‘Life influencers’ are only influencing people to think badly about themselves

December 3, 2021 — by Shaan Sridhar
Photo by @texasbrownie on TikTok
TikTok influencer @texasbrownie posts about her academic schedule, waking up tips and dating advice.

As a student in the thick of junior year, I find it almost impossible to stay organized. You can be as prepared as possible, but you’ll still be stressed. You can be as efficient as possible, but you’ll never be done with all of your work. 

The grind is never-ending, and with that follows a disastrous lifestyle. For some of us, it’s controllable or manageable. 

For most of us, myself included, it’s a catastrophic nightmare.

But that doesn’t mean I want the imperfections of my schedule shoved in my face during my limited leisure time. 

That leads me to social media “life skills” influencers — people like @texasbrownie, @emilymariko and @aatraining on TikTok. The bottom line is that they are not a fair standard to compare ourselves to — and it’s all fake anyway.
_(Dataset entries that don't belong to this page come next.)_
Relaxed structures: CuMoO4

Films of CuMoO4 with (100) faces were cut to different thicknesses. Each has the bulk's composition, and bare surfaces. The in-plane lattice was held at the bulk's, and all atoms relaxed.

The (100) surface of CuMoO4 (P-1), 4.6 Å film, spin-polarized, not the ground state, relaxed in r2SCAN:
12
Lattice="5.8736 0.0339 0 -0.1451 4.8557 0 0 0 17.3548" pbc="T T F"
O 1.21 4.624 6.257
Mo 1.174 1.408 6.674
O 2.659 2.158 7.301
O 5.61 1.741 7.637
O 4.046 4.391 7.705
Cu 2.794 3.506 8.598
Cu 4.374 0.948 8.757
O 3.123 0.063 9.65
O 1.558 2.713 9.718
O 4.509 2.296 10.054
Mo 0.121 3.012 10.681
O -0.06 4.652 11.098

The (100) surface of CuMoO4 (P-1), 4.6 Å film, spin-polarized, not the ground state, relaxed in PBEsol:
12
Lattice="5.87 0 0 -0.1729 4.8407 0 0 0 17.3548" pbc="T T F"
O 1.085 4.693 6.127
Mo 1.091 1.479 6.603
O 2.585 2.179 7.251
O 5.549 1.754 7.606
O 3.954 4.401 7.667
Cu 2.767 3.459 8.593
Cu 4.371 0.939 8.761
O 1.59 2.644 9.748
O 3.012 4.838 9.687
O 4.553 2.22 10.104
Mo 0.178 2.919 10.752
O 0.01 4.546 11.228

The (100) surface of CuMoO4 (P-1), 4.6 Å film, spin-polarized, not the ground state, relaxed in HSE06:
12
Lattice="5.9726 0.0157 0 -0.1626 4.8576 0 0 0 17.3548" pbc="T T F"
O 1.178 4.786 6.025
Mo 1.127 1.503 6.591
O 2.583 2.224 7.279
O 5.67 1.708 7.574
O 4.005 4.406 7.676
Cu 2.813 3.519 8.616
Cu 4.463 0.915 8.739
O 3.271 0.027 9.679
O 1.606 2.725 9.781
O 4.693 2.209 10.076
Mo 0.175 2.915 10.764
O -0.037 4.489 11.33

The (100) surface of CuMoO4 (P-1), 9.3 Å film, spin-polarized, not the ground state, relaxed in r2SCAN:
24
Lattice="5.8736 0.0339 0 -0.1451 4.8557 0 0 0 21.9941" pbc="T T F"
O 1.105 4.659 6.037
Mo 1.057 1.438 6.487
O 5.396 1.709 7.295
O 2.427 2.083 7.389
O 3.799 4.416 7.644
Cu 4.304 0.997 8.608
Cu 2.672 3.463 8.726
O 3.095 0.247 9.837
O 4.621 2.489 9.756
O 0.266 4.787 9.912
O 1.576 2.501 10.011
Mo -0.058 3.273 10.749
Mo 2.073 0.929 11.245
O 0.438 1.702 11.984
O 1.603 4.271 12.082
O 3.268 1.747 12.239
O 4.794 3.99 12.158
Cu 5.217 0.773 13.269
Cu 3.585 3.239 13.386
O 3.945 4.676 14.351
O 5.461 2.154 14.605
O 2.493 2.527 14.7
Mo 0.957 2.765 15.507
O 0.765 4.399 15.957

The (100) surface of CuMoO4 (P-1), 9.3 Å film, spin-polarized, not the ground state, relaxed in PBEsol:
24
Lattice="5.87 0 0 -0.1729 4.8407 0 0 0 21.9941" pbc="T T F"
O 1.12 4.802 5.855
Mo 1.065 1.554 6.429
O 5.409 1.685 7.254
O 2.413 2.122 7.408
O 3.747 4.374 7.653
Cu 4.333 0.983 8.609
Cu 2.669 3.435 8.764
O 3.111 0.2 9.844
O 4.632 2.457 9.759
O 0.282 4.78 9.907
O 1.583 2.489 10.025
Mo -0.062 3.276 10.782
Mo 2.052 0.901 11.212
O 0.406 1.688 11.969
O 1.534 4.237 12.087
O 3.228 1.72 12.236
O 4.748 3.977 12.15
Cu 5.19 0.742 13.23
Cu 3.526 3.194 13.385
O 3.939 4.643 14.341
O 5.447 2.055 14.586
O 2.451 2.492 14.74
Mo 0.924 2.623 15.565
O 0.697 4.216 16.139

The (100) surface of CuMoO4 (P-1), 13.9 Å film, spin-polarized, not the ground state, relaxed in r2SCAN:
36
Lattice="5.8736 0.0339 0 -0.1451 4.8557 0 0 0 26.6334" pbc="T T F"
O 1.075 4.651 6.043
Mo 1.04 1.435 6.479
O 5.385 1.727 7.292
O 2.42 2.078 7.369
O 3.787 4.417 7.628
Cu 4.288 1.006 8.593
Cu 2.639 3.462 8.701
O 3.06 0.248 9.786
O 4.577 2.495 9.774
O 0.211 4.775 9.879
O 1.522 2.494 9.985
Mo 5.761 3.328 10.769
Mo 2.045 0.94 11.191
O 0.408 1.682 11.962
O 1.594 4.252 11.992
O 3.25 1.732 12.192
O 4.761 4.027 12.184
Cu 5.206 0.776 13.255
Cu 3.402 3.243 13.379
O 5.358 2.287 14.442
O 3.702 4.847 14.45
O 0.995 4.588 14.641
O 2.327 2.302 14.671
Mo 0.69 3.044 15.443
Mo 2.847 0.691 15.865
O 1.212 1.491 16.649
O 5.548 3.77 16.848
O 2.378 4.066 16.755
O 4.031 1.524 16.86
Cu 0.096 0.523 17.933
Cu 4.32 3.013 18.04
O 4.676 4.457 19.005
O 0.315 1.906 19.264
O 3.223 2.291 19.342
Mo 1.694 2.55 20.155
O 1.515 4.189 20.591

The (100) surface of CuMoO4 (P-1), 13.9 Å film, spin-polarized, not the ground state, relaxed in PBEsol (doubtful):
36
Lattice="5.87 0 0 -0.1729 4.8407 0 0 0 26.6334" pbc="T T F"
O 1.205 4.782 5.925
Mo 1.114 1.528 6.488
O 5.439 1.659 7.282
O 2.474 2.19 7.405
O 3.762 4.383 7.679
Cu 4.38 0.985 8.644
Cu 2.672 3.446 8.77
O 3.125 0.176 9.806
O 4.644 2.444 9.802
O 0.28 4.766 9.897
O 1.6 2.483 10
Mo -0.062 3.293 10.828
Mo 2.065 0.91 11.194
O 0.455 1.677 11.968
O 1.596 4.201 12.02
O 3.276 1.689 12.199
O 4.781 3.982 12.192
Cu 5.207 0.753 13.257
Cu 3.374 3.202 13.377
O 5.304 2.267 14.434
O 3.626 4.814 14.441
O 0.942 4.595 14.613
O 2.256 2.279 14.665
Mo 0.646 3.046 15.44
Mo 2.772 0.663 15.805
O 1.11 1.472 16.633
O 2.257 4.03 16.736
O 3.936 1.512 16.831
O 5.456 3.78 16.827
Cu 0.039 0.51 17.863
Cu 4.2 2.971 17.989
O 4.645 4.413 18.954
O 0.236 1.766 19.228
O 3.142 2.297 19.351
Mo 1.596 2.428 20.146
O 1.333 4.015 20.708

Relaxed surfaces of Na2TiGeO5 (P4/nmm)

Miller indices refer to the conventional cell with roughly a = 6.7 Å, c = 5.2 Å. A slab's termination, or an adsorbate's site, needn't be the most stable one. Unless it was free, the lattice is the bulk crystal's, which may come from another functional.

A (101) slab (6 Ge, 12 Na, 30 O and 6 Ti atoms), relaxed in r2SCAN:
54
Lattice="6.6425 0 0 0 8.3981 0 0 0 27.0132" pbc="T T F"
O 3.189 4.109 7.501
O 0.103 4.145 7.565
Na 2.774 1.879 7.728
Ti 4.983 4.076 8.266
Ge 1.655 4.691 8.306
O 1.69 6.375 8.458
O 4.851 2.281 8.805
Na 0.199 7.601 9.445
O 1.802 0.936 9.507
Na 3.311 7.354 9.5
O 4.947 5.123 9.612
O 1.718 3.826 9.884
O 5.015 0.06 10.535
Ge 4.975 1.802 10.503
Ti 1.697 2.082 10.761
O 6.434 2.456 11.202
O 3.571 2.448 11.315
Na 0.023 4.752 11.331
Na 3.327 4.733 11.416
O 0.266 7.007 11.706
O 3.129 7.01 11.738
Ti 5.022 7.347 12.22
O 1.658 0.98 12.434
Ge 1.689 7.63 12.518
O 5.02 5.473 12.825
O 1.708 4.186 13.443
Na 3.29 2.099 13.547
Na 6.611 2.08 13.466
O 5.029 8.391 13.57
O 1.698 7.104 14.188
Ge 5.01 4.946 14.496
O 4.979 3.199 14.579
Ti 1.701 5.23 14.793
O 3.587 5.57 15.307
O 6.45 5.567 15.275
Na 0.006 7.844 15.598
O 0.249 1.73 15.698
Na 3.345 7.825 15.682
O 3.113 1.722 15.811
Ti 5.019 2.096 16.252
Ge 1.654 2.376 16.51
O 1.694 4.119 16.478
O 5.039 0.352 17.13
O 1.626 7.454 17.401
O 5.123 3.243 17.506
Na 6.632 5.222 17.513
Na 3.52 4.976 17.568
O 1.53 1.898 18.208
O 5.011 6.202 18.555
Ti 1.662 0.103 18.748
Ge 4.977 7.886 18.707
Na 6.095 2.299 19.285
O 3.424 0.034 19.448
O 6.51 0.07 19.513

A (100) slab (4 Ge, 8 Na, 20 O and 4 Ti atoms), relaxed in r2SCAN:
36
Lattice="5.1386 0 0 0 6.6425 0 0 0 28.105" pbc="T T F"
O 3.993 1.739 7.518
Na 2.812 3.515 7.486
O 0.855 0.078 8.846
Ge 5.08 1.651 8.792
O 0.959 3.216 8.795
O 3.75 4.851 9.324
Ti 0.31 4.963 9.322
O 4.323 1.686 10.42
Na 2.662 0.002 10.465
Na 2.571 3.243 10.693
O 1.02 4.96 11.051
Ti 4.806 1.659 12.299
O 4.127 6.421 12.33
O 1.373 1.669 12.357
O 4.117 3.534 12.382
Ge 5.096 4.975 12.473
O 0.965 4.968 13.886
Na 2.543 0.015 13.995
Na 2.596 3.336 14.11
O 4.174 1.646 14.219
Ge 0.042 1.654 15.632
O 1.022 0.212 15.723
O 3.765 4.99 15.748
O 1.012 3.1 15.775
Ti 0.333 4.98 15.806
O 4.118 1.639 17.054
Na 2.568 6.564 17.412
Na 2.476 3.323 17.64
O 0.816 5.007 17.685
O 1.389 1.53 18.781
Ti 4.829 1.642 18.783
O 4.284 3.399 19.259
Ge 0.059 4.972 19.313
O 4.18 6.537 19.31
Na 2.327 0.193 20.619
O 1.145 5.06 20.587

A (201) slab (12 Ge, 24 Na, 60 O and 12 Ti atoms), relaxed in r2SCAN:
108
Lattice="6.6425 0 0 0 12.237 0 0 0 32.2665" pbc="T T F"
O 4.982 1.982 8.34
O 0.129 8.851 8.47
O 3.192 8.851 8.47
O 1.661 11.325 8.563
O 1.661 2.136 8.675
Na 0.036 0.573 8.812
Na 3.285 0.573 8.812
Ge 1.661 9.701 8.986
O 3.424 4.424 9.083
O 6.54 4.424 9.083
Ti 4.982 9.184 9.112
Ge 4.982 3.425 9.214
Na 0.114 6.664 9.302
Na 3.207 6.664 9.302
Ti 1.661 3.631 9.365
O 4.982 10.619 9.99
O 4.982 7.67 10.25
O 1.661 9.487 10.766
O 4.982 3.176 10.954
O 1.661 6.635 11.096
O 1.661 3.326 11.238
O 0.151 0.959 11.335
O 3.17 0.959 11.335
Na 3.331 10.886 11.785
Na 6.633 10.886 11.785
Ge 1.661 1.663 11.905
Na 3.399 4.628 11.895
Na 6.565 4.628 11.895
Ti 4.982 1.506 11.995
Ge 4.982 7.758 12.034
Ti 1.661 8.068 12.069
O 3.533 8.622 12.461
O 6.431 8.622 12.461
O 4.982 6.119 12.595
O 4.982 11.95 12.966
O 4.982 2.458 13.385
O 1.661 1.674 13.656
O 1.661 7.522 13.992
O 1.661 10.918 13.986
O 0.215 5.047 14.139
O 3.106 5.047 14.139
Ti 4.982 5.56 14.553
Ge 1.661 5.898 14.653
Na 0.06 9.1 14.701
Na 3.261 9.1 14.701
Ge 4.982 12.053 14.71
Ti 1.661 0.107 14.934
Na 0.036 2.855 14.881
Na 3.285 2.855 14.881
O 3.532 0.615 15.302
O 6.432 0.615 15.302
O 4.982 7.011 15.442
O 4.982 10.436 15.402
O 4.982 4.107 15.865
O 1.661 5.944 16.402
O 1.661 3.04 16.824
O 1.661 11.852 16.864
O 0.211 9.436 16.965
O 3.11 9.436 16.965
Ti 4.982 9.945 17.332
Na 3.357 7.197 17.385
Na 6.606 7.197 17.385
Na 3.381 0.951 17.565
Na 6.583 0.951 17.565
Ge 4.982 4.154 17.614
Ge 1.661 10.235 17.557
Ti 1.661 4.492 17.713
O 3.536 5.004 18.127
O 6.427 5.004 18.127
O 4.982 2.53 18.274
O 4.982 11.37 18.28
O 4.982 8.378 18.611
O 1.661 7.593 18.881
O 1.661 10.338 19.3
O 1.661 3.932 19.671
O 0.211 1.429 19.806
O 3.11 1.429 19.806
Ti 4.982 1.983 20.198
Ge 1.661 2.293 20.232
Ti 1.661 8.545 20.272
Na 0.077 5.423 20.371
Na 3.244 5.423 20.371
Ge 4.982 8.388 20.362
Na 0.01 11.402 20.482
Na 3.311 11.402 20.482
O 3.473 9.092 20.931
O 6.491 9.092 20.931
O 4.982 6.725 21.029
O 4.982 3.416 21.171
O 1.661 6.875 21.313
O 4.982 0.564 21.5
O 1.661 2.381 22.017
O 1.661 11.669 22.276
Ti 4.982 6.42 22.901
Na 3.435 3.387 22.965
Na 6.529 3.387 22.965
Ge 1.661 6.626 23.053
Ti 1.661 0.867 23.155
O 0.103 5.627 23.183
O 3.218 5.627 23.183
Ge 4.982 0.35 23.281
Na 3.358 9.478 23.455
Na 6.606 9.478 23.455
O 4.982 7.915 23.591
O 4.982 10.963 23.703
O 3.45 1.201 23.797
O 6.514 1.201 23.797
O 1.661 8.069 23.926

A (211) slab (8 Ge, 16 Na, 40 O and 8 Ti atoms), relaxed in r2SCAN with the first 26 atoms held:
72
Lattice="8.3981 0 0 2.1097 10.4977 0 0 0 25.1538" pbc="T T F"
Ge 6.567 0.782 10.648
O 8.316 0.847 10.701
Ti 3.194 6.26 10.835
Na 6.309 4.193 11.291
Na 3.165 9.442 11.291
Ti 1.025 2.126 11.747
O 4.301 7.539 11.881
Ge 6.05 7.604 11.934
O 2.903 2.634 12.162
O 5.953 0.489 12.261
O 6.664 6.082 12.543
Na 3.682 0.518 12.577
O 8.38 3.171 12.6
O 2.809 5.452 12.611
Na 8.936 5.767 12.577
O 9.492 8.362 12.554
O 1.41 0.547 12.892
O 6.571 8.899 12.992
Ge 3.423 3.929 13.22
O 5.172 3.994 13.273
Ti 8.448 9.407 13.407
Na 6.309 2.091 13.863
Na 3.165 7.34 13.863
Ti 6.279 5.274 14.319
O 7.445 0.189 14.453
Ge 0.796 0.254 14.506
Na 1.24 2.094 7.229
O 7.444 2.011 7.345
Na 9.486 10.389 7.391
O 3.259 10.17 7.481
O 5.194 3.777 7.614
O 1.8 4.268 7.79
O 5.561 8.402 7.929
Na 5.488 5.92 8.219
Ti 6.564 3.094 8.374
Ge 3.952 9.078 8.536
Na 3.565 3.316 9.127
O 7.535 4.593 9.135
Ge 0.907 4.471 9.212
Ti 6.483 9.191 9.307
O 8.176 10.001 9.42
O 3.027 7.946 9.48
O 5.014 9.998 9.903
O 5.844 2.226 9.996
O 1.33 2.999 10.121
O 4.338 5.246 10.149
Na 9.149 7.944 10.161
O 1.411 5.839 10.284
O 6.81 7.75 10.342
O 2.7 3.839 14.838
O 8.069 5.734 14.888
O 5.123 6.326 14.928
Na 8.699 3.577 15.129
O 8.134 8.579 15.079
O 3.642 9.291 15.142
O 4.477 1.559 15.266
O 1.349 1.543 15.625
Na 5.855 8.371 15.638
O 6.402 3.696 15.653
Ti 2.999 2.348 15.852
Ge 8.584 7.086 15.942
O 1.951 6.972 15.993
Na 3.715 5.5 16.588
Ge 5.535 2.556 16.654
Ti 3.032 8.39 16.792
O 3.905 3.194 17.224
Na 8.569 9.864 17.282
O 7.765 7.311 17.41
O 4.427 7.566 17.497
O 6.275 1.508 17.692
O 2.202 9.393 17.847
Na 6.13 7.139 18.731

These influencers post videos of themselves waking up at 5 a.m., making a nutritious breakfast, going to a coffee shop to work distraction-free while sipping a goat milk latte, making a kale salad for dinner and miraculously going to sleep at 9 p.m. I’m also talking about the people who manage to reorganize their entire house every day. And, the people who somehow keep their bodies in peak fit condition at the same time.

But let’s face the truth: Most of these influencers do nothing but post these videos day and night. Their entire lives revolve around having a perfect schedule, aesthetic house or workout routine. 

They earn their living by showing off their desirable lives.

If I was paid to sleep on time and had no other responsibilities, I would. If I was paid to workout every day, I would. If I was paid to keep all my clothes perfectly folded and labeled, I would.

But I’m not. 

My full-time job is being a high-school student with a mountain of expectations from parents, classes and colleges. That job does not include perfect schedules, organization skills or workout routines; oftentimes, it works against these things.

 

Frankly, the only thing I’ve ever gained from watching these videos is an unhealthy dose of self-recrimination. I kept wondering: If these people can organize their lives so well, what’s wrong with me? The answer is that nothing was wrong with me, and nothing is wrong with most people.

To be fair, I can probably work on being more productive and more organized. I can probably achieve more of my goals if I prioritized things differently. But that’s independent of the “perfection” that life skills influencers preach. And most people don’t even need these perfect life skills — it’s OK if your closet is a little messy, or if you miss a gym day.

So, to all people who watch these videos, remember the difference between the influencers and you. Remember it’s not your job to appear perfect. Remember that everyone’s daily life is drastically different, and that it’s impossible to have a perfect daily life. And make sure to stop holding yourself to the standards of those whose primary job is to have that perfect daily life.